Clovis High School 11th-grader Michael Grooms said it is because of those walls coming down that he participates in the annual walk that honors King and his legacy of fighting for equal rights.
“He did so much,” he said.
Grooms was among the 400 Clovis residents who participated Monday in the 17th Annual Martin Luther King Jr. walk, which is part of the annual celebration of the holiday.
Organized by the Clovis Martin Luther King Jr. Commission, the walk commemorated the marches King led from Selma, Ala., to Montgomery, Ala., to protest unfair voting practices against blacks in the South.
Monday’s walk started at Yucca Middle School and ended at Central Baptist Church and was followed by a church service.

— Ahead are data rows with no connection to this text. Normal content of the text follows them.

Measured properties

[measured] YRu1.1Sn3.1 (cubic, approximate composition): unit cell = a = 13.772 Å
[measured] GaOOH (α): unit cell = a = 4.51 Å, b = 9.75 Å, c = 2.965 Å
[measured] Ge2Sb2Te5 (Fm-3m, NaCl-type): unit cell = a = 6.001 Å
[measured] K2BaNi(NO2)6 (J2_1 or related cubic structure): unit cell = a = 10.69 Å
[measured] Ga0.65In0.35Sb: unit cell = a = 6.22 Å
[measured] CsAl2BP6O20 (non-MDO 4O polytype): unit cell = a = 11.815 Å, b = 26.63 Å, c = 10.042 Å
[measured] Mn3(B(OH)4)(PO4)(OH)2 (seamanite): unit cell = a = 7.81 Å, b = 15.11 Å, c = 6.69 Å
[measured] BaMnO3 (P63/mmc, β, hexagonal): unit cell = a = 5.669 Å, c = 9.375 Å
[measured] CaAl2Si4O12(H2O)6 (R-3m, chabazite): unit cell = c = 15.06 Å
[measured] Tl (Im-3m, bcc, high-temperature phase, above 230 C): unit cell = a = 3.874 Å
[measured] Ta2PdS6: unit cell = a = 9.96 Å, b = 3.271 Å, c = 11.696 Å
[measured] GaFeO3 (orthorhombic, Pc21n setting): unit cell = a = 8.73 Å, b = 9.37 Å, c = 5.07 Å
[measured] Cd: unit cell = a = 2.98 Å
[measured] KMg2H(PO4)2(H2O)15 (powder, triclinic cell): unit cell = a = 6.291 Å, b = 12.245 Å, c = 6.555 Å
[measured] KY(WO4)2 (monoclinic, I2/c setting): unit cell = a = 8.05 Å, b = 10.35 Å, c = 7.54 Å
[measured] Ni3P (I-4, powder, Ni3P type, 298 K): unit cell = c = 4.389 Å
[measured] Fe2CuS3 (orthorhombic): unit cell = a = 6.443 Å, b = 11.062 Å, c = 6.202 Å
[measured] Nb2O5 (monoclinic): unit cell = b = 3.824 Å, c = 19.37 Å
[measured] PtGa (P213, FeSi type (B20)): unit cell = a = 4.9 Å
[measured] K2NbOF5 (tetragonal): unit cell = a = 6.12 Å, c = 8.98 Å
[measured] RbCaH3 (Pm-3m, cubic perovskite, 298 K): unit cell = a = 4.547 Å
[measured] BaNaP3O9(H2O)3: unit cell = a = 7.067 Å, b = 9.071 Å, c = 9.906 Å
[measured] RhSi (B31): unit cell = b = 3.07 Å
[measured] Ce2Ir3Sb4 (polycrystal, annealed sample): unit cell = a = 16.182 Å, b = 4.563 Å, c = 10.968 Å
[measured] MgI2 (P-3m1, CdI2 type): unit cell = c = 6.877 Å
[measured] TiS2 (P-3m1, CdI2 type): unit cell = c = 5.7 Å
[measured] CuInTe2 (I-42d, chalcopyrite, 298 K): unit cell = a = 6.179 Å, c = 12.365 Å
[measured] Al(OH)3 (nordstrandite, triclinic cell): unit cell = a = 8.75 Å, b = 5.07 Å, c = 10.24 Å
[measured] GdCl3 (hexagonal): unit cell = a = 7.36 Å, c = 4.11 Å
[measured] AlH((UO2)(PO4))4(H2O)40 (P42/n, uranospathite): unit cell = a = 7 Å, c = 30.02 Å
[measured] Sm3NbO7 (pyrochlore-type cell, probably defect fluorite structure): unit cell = a = 10.72 Å
[measured] Na9(SO4)4(IO3) (hectorfloresite): unit cell = a = 18.775 Å, b = 6.936 Å, c = 14.239 Å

As the keynote speaker of the event, Central Baptist media relations officer Chuck Tipton spoke on unity and respect.
“I think (MLK Day) is a day to remember that (King’s) dream was to teach people to treat people right,” he said.
The commission changed the route of the walk this year to encourage more community involvement, according to Commission President Joyce Pollard. The previous route started from Roy Walker Recreation Center to Patterson Chapel on Cesar Chavez Drive.
And unlike previous walks that had temperatures in the 20s, the warm morning was conducive for the walk, a reason Pollard said contributed to the number of participants. Last year’s event had more than 250 people.
Pollard said President-elect Barack Obama’s inauguration today also played a role in the increased participation.
“They’re excited about the inauguration of Obama as president, I guess the adrenaline is running on that,” she said.
But whatever the temperature, Grooms said participating in the walk is the least he could do for a man that did so much to improve the lives of others.
“I don’t mind giving up my day for that cause,” he said.